Could Microblogs Destroy the Auction Paradigm?

By Neal 

Monday’s item about the Twitter-ing around the Lynne Spear memoir elicited a thoughtful reaction from Maud Newton, who reminded readers that “online small talk, especially pre-deal, is a double-edged sword.” Newton focused on a string of Twitter posts by HarperCollins marketing manager Felicia Sullivan around the time that Emily Gould was shopping her essay collection, from the initial coy hint that Sullivan was “trying hard to be objective” while reading Gould’s proposal to the declaration that “if it’s a million, I’m breaking out the shovel and a 12-gauge.” Newton suggests that post might have been the source of the early rumor, floated by Gawker, about a seven-figure book deal—but, looking past this particular incident and taking in the big picture, she wonders “how agents will try prevent leaks in an increasingly-Twittering publishing world.”

I don’t know the answer to that, but maybe the subject leads us to a bit of advice Soft Skull publisher Richard Nash offered last week: “Ignore those agents who play publisher egos off one another and convince them when they’ve overpaid for yet another debut novel that they’ve ‘won,’ that they ‘beat’ the other house.” He reiterated the point yesterday in a panel discussion at NYU’s Summer Publishing Institute, quipping that only in publishing is the editor who’s willing to spend the most money on a (frequently untested, unproven) author and subject his or her company to the steepest financial risk the “winner.”

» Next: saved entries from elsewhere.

Relaxed structures from a DFT study of these cases:
- Al on Ga's site with added H near the interface of amorphous Al2O3 on amorphous InGaZnO4
- Al on Ga's site near the interface of amorphous Al2O3 on amorphous InGaZnO4

They can include metastable forms and reference structures, such as a clean host or a free molecule. Learned potentials proposed many of the starting structures, and made any amorphous part.

A periodic cell (Al53Ga19In20O158Zn20, charge -1, net moment 1 μB), relaxed in HSE06:
270
Lattice="11 0 0 0 11 0 0 0 25.6374" pbc="T T T"
O 7.57 9.462 0.199
O 0.263 9.899 0.199
Ga 8.29 3.747 0.298
In 2.565 3.942 0.486
O 5.681 7.183 0.615
Zn 6.921 0.228 0.666
Zn 3.542 0.547 0.676
In 9.4 9.071 1.032
Ga 5.67 5.299 1.057
O 8.963 5.321 1.066
In 3.562 7.515 1.058
O 1.377 7.705 1.1
O 5.817 3.216 1.155
In 10.941 6.123 1.153
O 3.818 5.394 1.259
O 3.041 2.205 1.642
O 9.07 2.675 1.6
Zn 10.979 2.872 1.615
O 3.325 9.809 1.577
O 0.373 0.939 1.707
Zn 1.446 9.642 1.812
O 0.915 4.458 2.169
O 5.792 0.289 2.309
O 8.785 10.568 2.446
O 9.646 7.526 2.492
Ga 5.792 2.109 2.56
O 6.359 5.551 2.834
Zn 8.42 5.796 2.93
Ga 10.352 0.276 3.074
O 4.269 7.695 3.058
Ga 2.825 2.014 3.444
Zn 8.851 2.847 3.517
O 0.397 9.713 3.477
In 4.235 9.874 3.473
O 1.054 6.701 3.673
O 7.152 2.057 3.799
O 4.584 2.658 3.877
Ga 10.734 7.959 3.926
Zn 4.984 4.671 3.975
Ga 1.334 4.864 3.965
O 2.867 0.342 4.143
In 7.358 10.91 4.115
O 9.313 4.543 4.246
Zn 2.867 7.103 4.262
In 5.988 7.324 4.276
O 1.615 3.005 4.36
O 6.006 9.383 4.388
O 10.108 1.442 4.47
O 3.199 5.171 4.559
O 7.878 6.884 4.959
O 2.95 8.821 5.114
Zn 1.57 10.157 5.062
Ga 5.69 2.41 5.502
O 6.161 4.21 5.516
O 8.731 10.07 5.468
Zn 0.117 2.966 5.678
O 10.599 8.104 5.71
Relaxed structures from a DFT study of these cases:
- an O vacancy with added 2 H near the interface of amorphous Al2O3 on bixbyite In2O3(001)
- an O vacancy near the interface of amorphous Al2O3 on bixbyite In2O3(001)

They can include metastable forms and reference structures, such as a clean host or a free molecule. Learned potentials proposed many of the starting structures, and made any amorphous part.

A periodic cell (Al44H2In48O137, charge +2), relaxed in r2SCAN:
231
Lattice="10.1571 0 0 0 10.1571 0 0 0 26.5713" pbc="T T T"
O 6.54 4.08 0.089
O 1.99 4.537 0.313
O 3.893 9.48 0.336
In 2.683 7.79 0.962
In 7.894 2.719 1.115
In 0.096 4.977 1.091
In 0.221 9.848 1.075
In 5.3 0.583 1.248
In 2.721 2.79 1.25
In 5.35 5.443 1.249
In 7.613 7.766 1.152
O 9.318 1.26 2.084
O 1.204 6.457 2.142
O 6.316 9.109 2.133
O 4.223 4.037 2.228
O 4.011 6.8 2.332
O 1.726 9.18 2.414
O 3.673 1.339 2.546
O 8.752 4.15 2.479
O 6.795 6.347 2.521
O 9.081 8.675 2.47
O 6.515 1.757 2.616
O 1.381 3.639 2.691
In 7.826 0.134 3.319
In 2.663 5.255 3.308
In 9.981 2.682 3.68
In 0.48 7.769 3.652
In 5.518 7.767 3.662
In 4.925 2.68 3.761
In 2.666 0.159 3.99
In 7.789 5.229 4.054
O 1.346 1.7 4.831
O 6.444 3.684 4.828
O 9.104 6.813 4.804
O 4.002 8.725 4.763
O 8.743 1.272 4.864
O 3.656 4.144 4.901
O 1.73 6.356 4.884
O 6.789 9.198 4.856
O 6.313 6.443 5.233
O 1.249 9.11 5.211
O 4.097 1.338 5.279
O 9.202 4.032 5.26
In 0.146 0.49 6.209
In 2.679 2.708 6.206
In 7.774 2.693 6.216
In 5.213 4.905 6.224
In 0.153 5.587 6.209
In 2.667 7.779 6.209
In 7.746 7.777 6.197
In 5.222 9.961 6.2
O 6.333 1.354 7.176
O 1.26 4.049 7.196
O 4.098 6.443 7.205
O 9.178 9.114 7.177
O 1.709 1.279 7.579
O 9.101 1.715 7.638
O 6.784 4.12 7.555
O 8.719 6.359 7.56
O 6.402 8.736 7.633
O 3.635 9.202 7.557
O 4.01 3.666 7.666
O 1.329 6.821 7.654
In 7.745 0.151 8.381
In 2.677 5.247 8.404
In 0.49 2.694 8.728
In 5.557 2.697 8.736
In 9.93 7.779 8.744
In 4.851 7.795 8.75
In 2.66 0.162 9.094
In 7.749 5.24 9.074
O 9.109 3.661 9.835
O 6.771 1.259 9.929
O 4.008 1.735 9.913
O 6.391 6.817 9.881
O 1.302 8.749 9.909
O 8.693 9.197 9.944
O 1.711 4.13 9.961
O 3.611 6.381 9.972
O 6.35 4.053 10.304
O 9.165 6.434 10.348
O 4.061 9.152 10.342
O 1.236 1.358 10.363
In 7.772 2.677 11.211
In 0.148 4.883 11.236
In 5.185 0.546 11.292
In 2.674 2.699 11.293
In 5.209 5.585 11.258
In 2.651 7.816 11.291
In 7.708 7.771 11.281
In 0.092 9.974 11.28
O 4.107 4.046 12.184
O 6.256 9.132 12.227
O 9.151 1.33 12.343
O 1.212 6.416 12.357
O 6.42 1.821 12.637
O 8.77 4.081 12.556
O 1.367 3.663 12.728
O 6.712 6.34 12.71
O 3.969 6.863 12.697
O 9.051 8.749 12.661
O 1.637 9.165 12.728
O 3.603 1.339 12.821
In 7.641 0.113 13.431
In 2.686 5.278 13.412
In 10.004 2.687 13.783
In 4.896 2.773 13.813
In 0.359 7.718 13.783
In 5.429 7.828 13.821
In 7.879 5.168 14.056
In 2.546 0.162 14.236
O 3.862 4.347 14.822
O 8.936 6.823 14.798
O 6.951 8.898 14.894
O 4.106 9.07 14.925
O 8.584 1.173 15.135
O 1.041 1.493 15.074
O 6.598 3.687 15.064
O 5.762 1.268 15.19
O 9.193 3.886 15.312
O 2.072 6.306 15.396
O 0.805 9.153 15.394
O 6.303 6.367 15.621
Al 7.196 2.101 15.728
Al 7.655 7.582 15.742
Al 4.79 0.091 16.058
Al 9.974 0.461 16.063
O 3.323 1.086 16.28
Al 3.059 4.835 16.314
H 1.14 8.848 16.265
O 1.576 3.794 16.364
Al 6.085 4.786 16.392
Al 10.061 4.423 16.714
Al 1.945 2.063 16.76
Al 1.478 6.747 17.017
H 9.153 9.553 17.031
O 4.649 4.081 17.151
O 10.066 6.078 17.248
O 7.559 4.77 17.441
O 0.62 1.12 17.547
O 7.198 2.019 17.49
O 7.974 7.743 17.458
O 5.627 9.72 17.521
O 2.775 5.856 17.803
O 1.196 8.292 17.911
O 9.724 3.673 18.351
Al 7.885 6.238 18.4
Al 9.511 8.293 18.379
O 2.445 2.783 18.474
Al 7.953 3.279 18.521
Al 4.168 3.184 18.593
Al 6.436 0.776 18.668
Al 5.732 8.277 18.711
O 4.008 7.952 18.881
O 6.276 6.578 19.103
Al 0.693 0.748 19.302
O 4.919 1.701 19.3
Al 2.435 8.63 19.26
Al 1.09 3.568 19.394
Al 3.299 6.149 19.513
O 8.996 6.962 19.6
O 9.596 9.636 19.575
O 2.351 0.172 19.692
O 6.83 3.906 19.698
O 4.265 4.525 19.729
O 6.701 9.418 19.675
O 7.664 1.506 19.911
O 0.341 2.192 20.278
O 1.835 4.869 20.291
O 2.039 7.293 20.3
Al 5.945 5.371 20.523
Al 8.146 9.897 20.722
Al 3.951 0.955 20.759
Al 6.529 2.601 20.944
O 4.404 6.411 21.097
Al 8.604 6.825 21.352
O 3.129 2.409 21.523
Al 3.755 4.121 21.474
O 5.59 1.238 21.71
Al 9.361 2.315 21.696
O 7.294 5.729 21.66
Al 1.644 6.143 21.688
O 5.492 3.974 21.809
O 7.886 8.418 21.834
O 3.736 9.527 21.755
O 9.136 0.578 22.036
O 7.824 3.014 22.068
O 10.056 6.116 22.096
Al 4.016 7.753 22.201
O 0.212 3.425 22.613
O 2.587 4.657 22.685
O 1.473 0.987 22.943
Al 1.885 2.859 22.883
O 2.434 7.334 22.856
Al 6.941 4.277 23.086
Al 2.931 0.026 23.195
Al 10.155 0.077 23.418
Al 6.94 8.323 23.389
Al 5.739 1.208 23.48
Al 9.966 4.972 23.495
O 5.218 7.788 23.506
O 0.124 8.571 23.944
O 6.909 10.055 23.994
O 4.106 0.962 24.097
O 6.18 2.762 24.139
O 6.127 5.447 24.141
O 8.416 4.687 24.182
O 7.963 7.384 24.443
O 0.91 5.862 24.591
Al 1.778 7.713 24.552
O 2.519 9.362 24.64
O 1.745 3.147 24.652
O 9.509 1.08 24.783
Al 4.847 6.391 24.906
Al 2.382 4.89 25.217
Al 7.476 5.8 25.298
Al 7.939 0.388 25.391
O 4.161 4.61 25.356
Al 9.454 7.798 25.411
O 3.153 6.822 25.457
Al 0.506 2.261 25.592
Al 5.312 3.276 25.59
Al 3.247 0.487 25.751
O 6.037 6.76 26.293
O 0.895 8.093 26.315
O 8.619 9.177 26.312
O 4.246 2.018 26.429
O 1.614 1.169 26.537
O 6.943 1.227 26.504
O 9.62 3.252 26.547
O 8.808 6.361 26.548

A periodic cell (Al44H2In48O137, charge +2), relaxed in r2SCAN:
231
Lattice="10.1571 0 0 0 10.1571 0 0 0 26.5713" pbc="T T T"
O 6.493 4.038 0.108
O 1.957 4.506 0.291
O 3.871 9.462 0.342
In 2.667 7.772 0.964
In 7.867 2.692 1.123
In 0.078 4.953 1.105
In 0.204 9.828 1.07
In 2.703 2.775 1.248
In 7.599 7.75 1.151
In 5.283 0.564 1.25
In 5.353 5.429 1.276
O 9.31 1.239 2.092
O 1.195 6.439 2.146
O 6.305 9.094 2.139
O 4.202 4.026 2.231
O 4.002 6.79 2.338
O 1.714 9.173 2.415
O 3.661 1.331 2.549
O 8.73 4.13 2.492
O 6.792 6.339 2.535
O 9.07 8.656 2.472
O 6.5 1.739 2.623
O 1.366 3.632 2.69
In 7.822 0.121 3.326
In 2.653 5.245 3.318
In 9.971 2.671 3.687
In 0.478 7.764 3.657
In 5.513 7.762 3.675
In 4.919 2.675 3.767
In 2.66 0.154 3.996
In 7.792 5.226 4.07
O 1.346 1.703 4.838
O 6.441 3.679 4.84
O 9.107 6.813 4.817
O 4.002 8.727 4.769
O 8.738 1.268 4.875
O 3.657 4.144 4.909
O 1.732 6.358 4.891
O 6.788 9.195 4.866
O 6.319 6.443 5.246
O 1.248 9.11 5.219
O 4.099 1.337 5.285
O 9.206 4.033 5.273
In 0.151 0.496 6.221
In 2.684 2.711 6.216
In 7.777 2.696 6.231
In 5.218 4.905 6.235
In 0.159 5.59 6.223
In 2.672 7.781 6.218
In 7.754 7.784 6.211
In 5.229 9.968 6.211
O 6.338 1.361 7.198
O 1.271 4.056 7.21
O 4.109 6.449 7.213
O 9.182 9.125 7.194
O 1.717 1.287 7.586
O 6.797 4.132 7.574
O 8.731 6.371 7.575
O 6.418 8.745 7.649
O 3.647 9.207 7.559
O 9.111 1.729 7.653
O 4.023 3.669 7.676
O 1.34 6.825 7.665
In 7.756 0.168 8.406
In 2.692 5.253 8.421
In 0.501 2.707 8.745
In 5.575 2.717 8.762
In 4.87 7.801 8.759
In 9.947 7.795 8.758
In 2.683 0.178 9.095
In 7.765 5.259 9.092
O 4.024 1.752 9.93
O 9.126 3.68 9.866
O 6.415 6.842 9.92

Now, I don’t want to lay too much of a burden on Twitter, but I do think it’s possible that one of the ways to shatter the mystique of the “potentially huge book” is the development of a publishing culture where industry professionals start mulling over possible projects more publicly, whether it’s actively soliciting feedback from readers with whom they’ve formed customer-based relationships or simply pulling the curtain back for those readers who are interested in such things.